Conventional farmers can use a blight-preventative spray, a fungicide, that helps the fruit from the inside out, Ms. Gentry explained. Organic farmers are not allowed to use harsh chemicals. Copper sulfate—a liquid copper spray—is utilized as a fungicide, she said, but it’s not as powerful as commercial products.
“I don’t really feel that organic farming is harder than conventional farming,” Ms. Gentry said. “Farming is challenging, whatever you do. But to me, it’s easier to not have to touch chemicals where there’s a skull and crossbones on it. It seems counterintuitive to put chemicals in your body.”

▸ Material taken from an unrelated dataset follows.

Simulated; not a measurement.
{"formula": "Li(H2SeO3)(HSeO3)", "space_group": "Pc", "property": "an insulator's gap by self-consistent GW, the same whatever the starting functional", "method": {"name": "QSGW, starting from the crystal as relaxed in r²SCAN", "program": "VASP 6.6.1; our DFT code", "as_run": ["QSGW, by VASP on top of our DFT code's G₀W₀, on the structure that r²SCAN relaxed in our DFT code, without spin–orbit coupling or phonons. Starting from HSE06, the levels and orbitals are iterated in both G and the screening."], "by_quantity": ["band gap, least direct gap: QSGW"], "in_general": "Quasiparticle self-consistent GW iterates the levels and orbitals until they reproduce themselves, so it doesn't depend on the starting functional. Its screening lacks the attraction between electrons and holes and is too weak, so its gaps were 0.55 eV wider than measured ones on average over 154 crystals (Großmann and colleagues, 2025). Spin–orbit coupling and phonons, which both narrow gaps, are left out. Our DFT code calculates the first step and VASP the further cycles. Our own scripts extrapolate the first step in plane waves and k-points, add the cycles' change, corrected for their coarse mesh, and interpolate onto denser bands."}, "notes": ["QSGW, by VASP on top of our DFT code's G₀W₀, on the structure that r²SCAN relaxed in our DFT code, without spin–orbit coupling or phonons. Starting from HSE06, the levels and orbitals are iterated in both G and the screening."], "structure": {"cell": {"a": 5.46, "b": 7.935, "c": 7.137, "beta": 122.91}, "sites": [["Li", "2a", 0, 0.2395, 0], ["H", "2a", 0.0072, 0.392, 0.6063], ["H", "2a", 0.4996, 0.2269, 0.5605], ["H", "2a", 0.9039, 0.1485, 0.3317], ["Se", "2a", 0.33, 0.1008, 0.7752], ["Se", "2a", 0.6149, 0.3935, 0.2282], ["O", "2a", 0.0764, 0.0247, 0.5226], ["O", "2a", 0.171, 0.2724, 0.8038], ["O", "2a", 0.4164, 0.2904, 0.3009], ["O", "2a", 0.5792, 0.2045, 0.7204], ["O", "2a", 0.8094, 0.2291, 0.1973], ["O", "2a", 0.9015, 0.4801, 0.4811]], "relaxed_in": "r²SCAN", "starting_structure": "a measured one, of the deuterated compound, from the Crystallography Open Database"}, "values": {"band_gap_by_QSGW_in_eV": 8.63, "least_direct_gap_by_QSGW_in_eV": 8.68}, "notes_on_the_results": {"notes": ["Band gap by QSGW: 8.63 eV, indirect, from the zone-boundary point k = (0.5, 0, 0) to the zone-boundary point k = (0.5, 0.5, 0). The least direct gap is 8.68 eV, at the zone-boundary point k = (0.5, 0, 0). Here k is in the reciprocal axes of the conventional cell.", "Between the two edge states HSE06 gives a gap of 5.86 eV, one step of GW from it gives 7.72 and QSGW gives 8.63."], "on_the_method": {"caveats": ["The numerical error is about ±0.13 eV, its largest part from the cycles' k-mesh."], "uncertainty_of_the_calculation": {"band gap": "0.13 eV"}}}, "run_times": {"this_calculation": ["Our DFT code, G₀W₀@HSE06 quasiparticle energies with their ground state, 2 runs (24 atoms, 663 bands, 100 eV screening cutoff): 35 s (12 k-points) and 84 s (24 k-points) on 16 vCPUs (AMD EPYC).", "Our DFT code, G₀W₀@r²SCAN quasiparticle energies with their ground state, 3 runs (24 atoms, 4 k-points): from 13 s (663 bands, 100 eV screening cutoff) to 66 s (1,323 bands, 165 eV screening cutoff) on 4 vCPUs (AMD EPYC), summing to 1.8 min.", "Our DFT code, G₀W₀@r²SCAN quasiparticle energies with their ground state (24 atoms, 4 k-points, 2,545 bands, 260 eV screening cutoff): 2.2 min on 16 vCPUs (Intel Xeon).", "Our DFT code, r²SCAN single point with band energies (24 atoms, 40 k-points, bands at 13 k-points): 11 s on 4 vCPUs (AMD EPYC)."]}}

Instead, she treats the soil with the minerals it needs, she said, such as nitrogen, phosphorus, potassium, calcium, boron, magnesium, iron and copper. She uses seaweed emulsion, which stimulates root growth; worm castings for nitrogen; Greensand, which comes from a fossilized layer of the earth loaded with sea minerals, as it was once under water; and blood meal, oyster meal and peanut meal.

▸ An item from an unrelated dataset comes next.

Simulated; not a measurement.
{"formula": "Li4HoTm3S8", "space_group": "R-3m", "property": "band gap", "method": {"name": "HSE06, without phonons or spin–orbit coupling", "program": "our DFT code", "known_error": "In our tests on six semiconductors with 4f electrons in the core, HSE06's gap was narrower than the measured one, mostly an edge of absorption, by 0.35 eV on average and by up to 0.6."}, "notes": ["Whether the gap is direct is left open, since the calculated cell is nearly 4 copies of a smaller one, whose bands it folds together.", "Real 4f levels can lie within the gap, and absorb light below it.", "The remaining notes are on the crystal's structure and ground state.", "Ho and Tm are calculated as trivalent, with their 4f electrons held in the core, so those moments and levels are left out. Their PAW files are pslibrary's, regenerated with an added f projector that was set by agreement with VASP.", "Tm's empty 4f level may really lie below the conduction band, and narrow the gap."], "values": {"band_gap_eV": 2.94, "gap_type": null, "least_direct_gap_eV": null}, "structure": {"cell": {"a": 7.71, "c": 18.456}, "sites": [["Li", "3a", 0, 0, 0], ["Li", "9e", 0.5, 0, 0], ["Ho", "3b", 0, 0, 0.5], ["Tm", "9d", 0.5, 0, 0.5], ["S", "6c", 0, 0, 0.2488], ["S", "18h", 0.1656, 0.8344, 0.0842]], "relaxed_in": "r²SCAN", "starting_structure": "a calculated one from the Alexandria database"}, "ground_state": {"method": "r²SCAN", "program": "our DFT code", "energy_above_hull_meV_per_atom": 0, "band_gap_eV": 2.42, "magnetic_order_without_4f_moments": "none"}, "run_times": {"this_property": ["Our DFT code, HSE06 single point with band energies (16 atoms, 3×3×3 k-mesh, bands at 3 k-points): 1.9 min on 16 vCPUs (Intel Xeon)."]}}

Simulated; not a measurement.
{"formula": "SrCoZn3", "space_group": "Pm-3m", "property": "electric field gradients and quadrupole couplings", "method": {"name": "r²SCAN", "program": "dft", "known_error": "In our tests on 74 crystals, none a known magnet or with a U, 83 quadrupole couplings lay typically 10% from the measured ones, but small ones can be far off, and in four salts with nearly degenerate d orbitals Fe's Mössbauer splittings were mostly 1.6 to 3 times too large."}, "notes": ["The gradients are for atoms at rest. Vzz is the tensor's principal value of largest size. A coupling is the size of eQVzz/h, for the isotope's tabulated quadrupole moment Q (Stone, IAEA, INDC(NDS)-0833, 2021).", "The gradients are those of the magnetic state, whose order, uneven filling of the orbitals or slight distortion can give a site a gradient or an asymmetry that the structure's symmetry forbids. Where it makes a site's atoms differ, the largest is given. An NQR line leaves out the hyperfine field of that order, which would split it.", "The remaining notes are on the crystal's structure and ground state.", "r²SCAN puts the magnetic metals Cr, Fe and Co too low in energy beside many of their compounds, so one that has been made can seem unstable, most of all where that element is among its competing phases."], "caution": "The crystal's structure or ground state is in some doubt; see the notes after the results.", "structure": {"cell": {"a": 4.634}, "sites": [["Sr", "1a", 0, 0, 0], ["Co", "1b", 0.5, 0.5, 0.5], ["Zn", "3c", 0, 0.5, 0.5]], "relaxed_in": "r²SCAN", "starting_structure": "a calculated one from the Alexandria database"}, "values": {"sites": {"Sr": {"Vzz_1e21_V_per_m2": 0.0}, "Co": {"Vzz_1e21_V_per_m2": 0.0}, "Zn": {"Vzz_1e21_V_per_m2": -9.43, "asymmetry": 0.0, "Vzz_axis": "along ⟨100⟩ (towards a neighbouring Co)", "isotope": "67Zn", "quadrupole_coupling_size_MHz": 27.8, "highest_NQR_line_MHz": 8.35}}}, "ground_state": {"method": "r²SCAN", "program": "dft", "energy_above_hull_meV_per_atom": 126, "magnetic_order": "antiferromagnetic"}, "notes_on_the_results": {"notes": ["Among the atoms of Zn, Vzz lies along 3 different directions.", "The remaining notes are on the crystal's structure and ground state.", "Only some starts reach its moments, and DFT often gives such a metal moments that the real one lacks, so this one's may not be real."]}, "run_times": {"this_property": ["r²SCAN single point with electric field gradients, 2 runs (10 atoms, spin-polarised): 11 s (1,024 k-points) and 20 s (2,000 k-points) on 16 vCPUs (AMD EPYC)."]}}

Compost made from manure courtesy of three Kunekune pigs—Henry, Sadie and Cynthia—and a flock of resident chickens kept by landlord Sue Drake is thrown back onto the fields. The natural fertilizer builds up the field’s humus, microorganisms and water-retaining abilities, making it easier to work with, Ms. Gentry explained.

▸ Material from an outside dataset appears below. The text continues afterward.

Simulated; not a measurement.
{"formula": "BaMoF7", "space_group": "P2_1/c", "property": "Bader charges", "method": {"name": "r²SCAN+U (U = 2.7 eV on Mo), with Bader's analysis of the density", "program": "our DFT code", "known_error": "In our tests on over 100 crystals, our DFT code's and VASP's mean charges of an element differed by 0.01 e in the median, and by about 0.3 e at most, in perchlorates, where our DFT code's match a calculation with all the electrons."}, "notes": ["Sites are numbered by element in the order of the structure's list, and are given only where an element's atoms differ by 0.05 e or more.", "A Bader charge is not an oxidation state: in a salt it's usually smaller, and in an alloy it also counts how the atoms share the space.", "Our own script averages the atoms' charges, and gives any maximum of the density on a bond between two like atoms of a non-metal or metalloid to those atoms.", "The remaining notes are on the crystal's structure and ground state.", "The gap in r²SCAN+U may be too narrow, but a U on Mo or W can also open a gap in a crystal that is really a metal.", "r²SCAN+U can choose the wrong magnetic order, or give one to a crystal that really has none.", "A U can give moments to a compound with one d electron that really has none, as it does the metal SrVO₃, and VO₂, whose ions really pair."], "caution": "The crystal's structure or ground state is in some doubt; see the notes after the results.", "values": {"mean_charges_e": {"Ba": 1.75, "Mo": 3.0, "F": -0.68}, "charges_of_unlike_sites_e": {"F1": -0.65, "F2": -0.81, "F3": -0.63, "F4": -0.68, "F5": -0.6, "F6": -0.69, "F7": -0.68}, "mean_basin_volumes_Å3": {"Ba": 24.6, "Mo": 8.9, "F": 14.8}}, "structure": {"cell": {"a": 5.437, "b": 9.92, "c": 10.207, "beta": 92.18}, "sites": [["Ba", "4e", 0.1938, 0.1719, 0.0075], ["Mo", "4e", 0.3323, 0.6038, 0.1848], ["F", "4e", 0.0525, 0.6943, 0.2411], ["F", "4e", 0.1134, 0.54, 0.6187], ["F", "4e", 0.179, 0.0552, 0.6254], ["F", "4e", 0.2702, 0.6971, 0.022], ["F", "4e", 0.3805, 0.0332, 0.3776], ["F", "4e", 0.3853, 0.5426, 0.3621], ["F", "4e", 0.4668, 0.2454, 0.7622]], "relaxed_in": "r²SCAN+U (U = 2.7 eV on Mo)", "starting_structure": "a calculated one from the Materials Project"}, "ground_state": {"method": "r²SCAN+U", "program": "our DFT code", "energy_above_hull_meV_per_atom": 81, "magnetic_order": "ferromagnetic", "kind_of_order_is_decided_in_this_method": false}, "notes_on_the_results": {"notes": ["The remaining notes are on the crystal's structure and ground state.", "The crystal lies 81 meV per atom above another structure of this formula, one built by analogy with a form of SrTaF₇, in space group P2_1/m.", "The magnetic order is undecided, since the lowest states are too close to rank with confidence."]}, "run_times": {"this_property": ["Our DFT code, r²SCAN+U single point with Bader charges (36 atoms, 72 k-points, spin-polarised): 90 s on 16 vCPUs (AMD EPYC)."]}}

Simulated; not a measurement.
{"formula": "RhZn2In", "space_group": "I-4m2", "property": "Bader charges", "method": {"name": "r²SCAN, with Bader's analysis of the density", "program": "our DFT code", "known_error": "In our tests on over 100 crystals, our DFT code's and VASP's mean charges of an element differed by 0.01 e in the median, and by about 0.3 e at most, in perchlorates, where our DFT code's match a calculation with all the electrons."}, "notes": ["Sites are numbered by element in the order of the structure's list, and are given only where an element's atoms differ by 0.05 e or more.", "A Bader charge is not an oxidation state: in a salt it's usually smaller, and in an alloy it also counts how the atoms share the space.", "Our own script averages the atoms' charges, and gives any maximum of the density on a bond between two like atoms of a non-metal or metalloid to those atoms.", "Electrons between the atoms, as in an electride, count as an atom's unless the density has a maximum there."], "values": {"mean_charges_e": {"Rh": -0.75, "Zn": 0.21, "In": 0.34}, "charges_of_unlike_sites_e": {"Zn1": 0.26, "Zn2": 0.15}, "mean_basin_volumes_Å3": {"Rh": 18.7, "Zn": 13.0, "In": 16.6}}, "structure": {"cell": {"a": 3.859, "c": 8.228}, "sites": [["Rh", "2a", 0, 0, 0], ["Zn", "2b", 0, 0, 0.5], ["Zn", "2c", 0, 0.5, 0.25], ["In", "2d", 0, 0.5, 0.75]], "relaxed_in": "r²SCAN", "starting_structure": "a calculated one from the Alexandria database"}, "ground_state": {"method": "r²SCAN", "program": "our DFT code", "energy_above_hull_meV_per_atom": 94, "magnetic_order": "none"}, "run_times": {"this_property": ["Our DFT code, r²SCAN single point with Bader charges (4 atoms, 3,456 k-points): 22 s on 4 vCPUs (AMD EPYC)."]}}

“Organic is really about feeding the soil so the vegetables are healthy and are better for the people who are eating them,” she said. “Every time you plant a seed, you have a chance to grow something healthy that will help sustain people and fill them, but with something more than just something to fill their stomachs when they’re hungry. This kind of food feeds people on a very deep level.”